Angelo, dark duck-like prince of sleaze, drew Beef Wellington. Amanda, dimpled dolt-like doll secretion, drew French Onion Soup. Tiffany—who will win this competition—drew Gyro and pronounced it a la maniere grec much to the delight of all. Eddie Eyebrows—eyebrows sad for having been knocked from the brow of public consciousness by Kevin's more athletic eyebrows—got Chicken Cordon Bleu. Alex, silver-spooned Bad For The Jews Creep, made Veal Parmesan. Other people got other stuff.
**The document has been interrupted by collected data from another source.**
* WRu3Al2 intermetallic [P4/mmm], under biaxial strain of -1% in the (100) plane: HSE06 electronic DOS in a window of about ±0.2 eV centered on the Fermi energy 0.284 states/eV per atom, mean in-plane stress σ_∥ (positive = tensile) -4.178 GPa
* V2Ni2PtPd intermetallic [Pmm2], under biaxial strain of -0.5% in the (100) plane: LDA electronic DOS in a window of about ±0.2 eV centered on the Fermi energy 0.858 states/eV per atom
* LaCd5 [P6/mmm]: optB88-vdW electronic DOS in a window of about ±0.2 eV centered on the Fermi energy 0.466 states/eV per atom
* Mg4IrAuIn2 intermetallic [P-6m2]: LDA electronic DOS in a window of about ±0.2 eV centered on the Fermi energy 0.362 states/eV per atom
* dysprosium platinum silicide (DyPtSi3) [I4mm]: r2SCAN electronic DOS in a window of about ±0.2 eV centered on the Fermi energy 0.630 states/eV per atom, spin polarisation near the Fermi level -55.36 %, maximum local spin moment 4.535 μ_B
* Cu4Sn [I4/m], +1.6% biaxial strain in the (001) plane: HSE06 electronic DOS in a window of about ±0.2 eV centered on the Fermi energy 0.193 states/eV per atom, mean in-plane stress σ_∥ (positive = tensile) 0.194 GPa
* V2Ru3Cu intermetallic [P4/mmm]: AM05 electronic DOS in a window of about ±0.2 eV centered on the Fermi energy 0.507 states/eV per atom
* NiCoO2 [R-3m], on the lattice of PtCoO2: r2SCAN+rVV10 electronic DOS in a window of about ±0.2 eV centered on the Fermi energy 0.592 states/eV per atom, mean Fermi velocity ⟨v_F⟩ 1.712 10⁵ m/s, spin polarisation near the Fermi level -58.67 %, maximum local spin moment 1.059 μ_B
* zirconium palladium silicide (Zr2PdSi2) [Immm]: WC electronic DOS in a window of about ±0.2 eV centered on the Fermi energy 0.636 states/eV per atom
* strontium indium fluoride (SrInF6) [Fm-3m], using the CaInF6 cell parameters: r2SCAN electronic DOS in a window of about ±0.2 eV centered on the Fermi energy 1.847 states/eV per atom
* TlOsOCl4 [C2/m]: SCAN+rVV10 electronic DOS in a window of about ±0.2 eV centered on the Fermi energy 0.421 states/eV per atom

"War is," as Chris Hedges wrote, "a force that gives us meaning." Rivalries work the same way. Think Hagler v. Hearns or Jefferson v. Adams. Or, think Kenny v. Angelo. Without a beast against which to compete, Angelo fell apart. Perhaps his mind was on his Russian mail-order bride but more likely without Kenny breathing hot air down his neck and goosing him with the spatula of his talent, Angelo has no balance. He's a knife with no counter; Either all blade or all handle but anyhow useless. First, he pulls a John and buys puff pastry. He pulls a Stephen and presents a poopy poop poop looking plate. He even resembles Amanda, running around the kitchen, a blur of panic and ineptitude. Thankfully last night Angelo could be bad and still not go home. For beneath him were the Worsts; Alex Idiot and Amanda Idiot, the potent antidotes to the premise of America's Got Talent. which now we can all be sure to watch before Top Chef. Yay! I fucking hate Nick Cannon (though I did love Drumline).
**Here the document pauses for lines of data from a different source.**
Calculated properties

Calculations on the (110) facet of tetragonal Fe3Co2 [P4/mmm] (4.0 Å film) with DFT-PBEsol yield a magnetization M of 2.3 μ_B/atom.
Calculations on tetragonal Rh3Ni4 [I4/mmm] with DFT (LDA) yield a magnetization M of 0.3 μ_B/atom.
Calculations on the (010) facet of monoclinic Cu3O2F2 [P2_1/c] (6.0 Å film) with DFT-PBEsol (remark: doubtful: two programs disagree under PBEsol) yield a magnetization M of 0.1 μ_B/atom.
With DFT-r2SCAN, we obtain for the (001) surface of FePt2Ni6 [C2/m] (14.4 Å film) a magnetization M of 0.9 μ_B/atom.
Calculations on monoclinic Y5IrRhO12 [C2] with DFT-HSE06 (remark: doubtful) yield a magnetization M of 0.1 μ_B/atom.
With DFT-PBEsol, we obtain for the (100) facet of tetragonal Pr2Pt2In [P4/mbm] (3.9 Å film) a magnetization M of 1.0 μ_B/atom.
Calculations on Na2CuF4 [P21/c] with DFT-PBEsol yield a magnetization M of 0.1 μ_B/atom.
With DFT-HSE06, we obtain for tetragonal Ba2VO4 [I4/mmm] a magnetization M of 0.1 μ_B/atom.
Calculations on DyAl2Si2 [P-3m1] with DFT-PBEsol (remark: not the ground state) yield a magnetization M of 0.9 μ_B/atom.
Calculations on a (11-20) film of La2PdCuO6 (about 8 Å thick) with MGGAC yield a magnetization M of 0.1 μ_B/atom.
With DFT-r2SCAN, we obtain for the (10-10) facet of trigonal Mn2AlO6 [P-31m] (16.3 Å film) a magnetization M of 0.6 μ_B/atom.
Calculations on the (0001) facet of A-type Sm2O3 (11.5 Å film) with DFT-PBEsol yield a magnetization M of 2.0 μ_B/atom.
Calculations on the (010) facet of orthorhombic MnAlSi [Pnma] (9.1 Å film) with DFT-r2SCAN (remark: doubtful) yield a magnetization M of 0.3 μ_B/atom.
With AM05, we obtain for the (110) facet of cubic TiTcCoSn [F-43m] (4.3 Å film) a magnetization M of 0.1 μ_B/atom.
Calculations on the (010) facet of orthorhombic Rh2Ni [Pmmn] (9.2 Å film) with DFT-r2SCAN (remark: doubtful) yield a magnetization M of 0.7 μ_B/atom.
With DFT-r2SCAN, we obtain for the (110) facet of orthorhombic TiVO4 [Pmma] (6.6 Å film) a magnetization M of 0.2 μ_B/atom.
Calculations on trigonal CoAuIn [P3m1] with v2-sregTM yield a magnetization M of 0.4 μ_B/atom.
Calculations on CuAl2O4 [Fd-3m] with DFT-r2SCAN yield a magnetization M of 0.1 μ_B/atom.
Calculations on orthorhombic NpSb2 [Cmce] with DFT-HSE06 yield a magnetization M of 1.3 μ_B/atom.
With DFT-PBEsol, we obtain for the (100) facet of tetragonal Ti3Au4Al [I4/mmm] (11.0 Å film) a magnetization M of 0.2 μ_B/atom.
With DFT-HSE06, we obtain for the (11-20) facet of trigonal KGeVCl6 [P312] (6.5 Å film) a magnetization M of 0.2 μ_B/atom.
Calculations on monoclinic CoRu3Ag6Cu6 [Pm] with DFT-PBEsol yield a magnetization M of 0.1 μ_B/atom.
Calculations on the (100) facet of monoclinic ScInCrF6 [C2] (8.7 Å film) with DFT-r2SCAN yield a magnetization M of 0.4 μ_B/atom.
Calculations on ErSCl [Pmmn] with TM yield a magnetization M of 1.0 μ_B/atom.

All in all, the room of CIA spooks, who like most spooks go by one name only, were unimpressed. Notably two men scowled the entire time. They had reason to. This was spycraft at its crappiest. Amanda, as Tom duly notes, disguised her soup as soup. "You took a soup," he said, "and made a soup." Also, it was bad soup. Amanda, that's no way to seduce an old kook like Leon Panetta who, admirably, pulled the classic spy move of having a waiter deliver a mysterious note as an exit strategy. "Hey Leon, This is just to say I have eaten the plums that were in the icebox….love Sylvia." "Goddammit, I was saving those for breakfast!" Why don't we use that in Iraq? "Hey Dave, Can you come back to the States for a sec? Oh, and bring your armies with you! Thanks, Barry." Looking for an exit strategy of his own—before he was further ostracized—Alex overcooked his veal, suicide by sous-vide.
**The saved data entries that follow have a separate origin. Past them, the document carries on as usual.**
Simulation summary

| compound | space group | system | theory | remark | result |
|---|---|---|---|---|---|
| germanium (100) surface in the 2×1 reconstruction with one hydrogen atom at each end of every dimer | - | etch step (*Ge)GeF3 + HF(g) + HF(g) → *GeH + GeF4(g) + HF(g) (HF breaking the last Ge-Ge back bond, with a second HF as the proton's relay; once the site has reacted with 2 HF), simulation cell of 1.28 nm² | r2SCAN+rVV10 | its k-points omit Γ, so the gap may be too wide; may include the relief of strain in an etched pit; other bonds change too | E_HOMO − E_vac of the slab (after the step, any gaseous product desorbed) -4.80 eV; E_LUMO of the reacted slab (E_vac = 0, any gas product removed) -3.44 eV |
| a-In–Ga–Zn–O with cation ratio In:Ga:Zn = 5:1:6 | - | O atom (neighbours Ga at 2.02 Å (which has 4 O), Zn at 2.03 Å (4 O), In at 2.14 Å (5 O), In at 2.15 Å (5 O); 2.39 Å from the defect) at an O vacancy (charge 0; the missing O was bonded to 1 In, 1 Ga and 2 Zn; nearest metals Ga at 1.7 Å, In at 1.8 Å, Zn at 1.9 Å, Zn at 2.8 Å and Zn at 2.9 Å) | r2SCAN meta-GGA | not checked against measurements; a learned potential made the glass; with the core hole its sign may differ | initial-state O 1s core-level shift (CLS) from the mean O binding energy in the defect-free film 0.62 eV; defect-induced initial-state shift in the O 1s binding energy of the same atom 0.53 eV |
| first transition state in the aqueous cleavage of the Si-Si bond of Si(OH)3-SiH3 (a cluster model of silicon) by HF | - | 3 further explicit waters, etchant at 1 mol/L, associative path; at this point: Si-F forms and 2 H transfers | ωB97M-V/SMD//B3LYP-D4 | - | bond order (Wiberg) of the Si–Si linkage to the departing fragment 0.88; IAO partial charge of the central Si 1.55 e; IAO charge on the leaving Si 0.28 e; forming-bond Si–F Wiberg index 0.30 |
| clean Ru(0001) | - | band of the Mo-O stretch of O bonded to Mo and Ru (one mode per cell) at the reacting site after the step MoOCl4 → MoOCl3* + Cl*, in-plane cell area of 1.0 nm² | rev-vdW-DF2 | the product may have lower forms | average interatomic distance in the bonds that stretch 1.789 Å |
| cubic Ta | Im-3m | Ru_i migration | optB86b-vdW on r2SCAN geometries | the same calculation in r2SCAN missed its lab check; a lower path may be missing | energy of the highest transition state relative to the substitutional impurity 4.61 eV |
| ZnO | - | lithium at the zinc position (Li_Zn), charge -1, atom: Zn with 4 O at 1.93 to 2.01 Å, 3.2 Å from the defect | HSE06 ΔSCF on r2SCAN geometries | such values missed their lab check, which had only other elements | Zn 2p core-electron binding energy shift (ΔCEBE) relative to the pristine lattice -0.53 eV |
| monoclinic InGaZnO4 | P2/m | nitrogen at the oxygen position (N_O), Ga and Zn ordered in rows, charge -1, on the O site with 2 Ga at 1.90 Å and 2 Zn at 1.99 to 2.34 Å, atom: Zn with 1 N at 1.93 Å and 4 O at 2.00 to 2.48 Å, 1.9 Å from the defect | PBEsol ΔSCF on r2SCAN geometries | such values missed their lab check, which had only other elements | Zn 2p core-electron binding energy shift (ΔCEBE) relative to the pristine lattice -0.70 eV |
| 4H-SiC | - | carbon on the silicon site next to a silicon vacancy (C_Si–V_Si), 4H polytype, charge -1, Cs symmetry, local vibrational mode: the 2nd highest of 3, in a phonon gap | HSE06 at r2SCAN's lattice | its lab check passed, but had no case like this; the ground state's spin is unsure | harmonic wavenumber 721 cm-1 |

In final judgment stood Amanda, Alex and Angelo. Statistically this was going to end well as there was a 66% chance someone who was the worst person on the show would go home. And yet strangely, Alex when was told to pack his spoon and fuck off, fucked off with a sleazy sheepish smile that while not endearing left me wishing that it was moon-faced Amanda who bit the dust instead. In the stew room, she—alone among the contestants—hugged the sad tall hated Russian, and their embrace, it occurred to me, would make the perfect monument to the triumph of blitheness over intelligence and of the appearance of ideas to ideas themselves.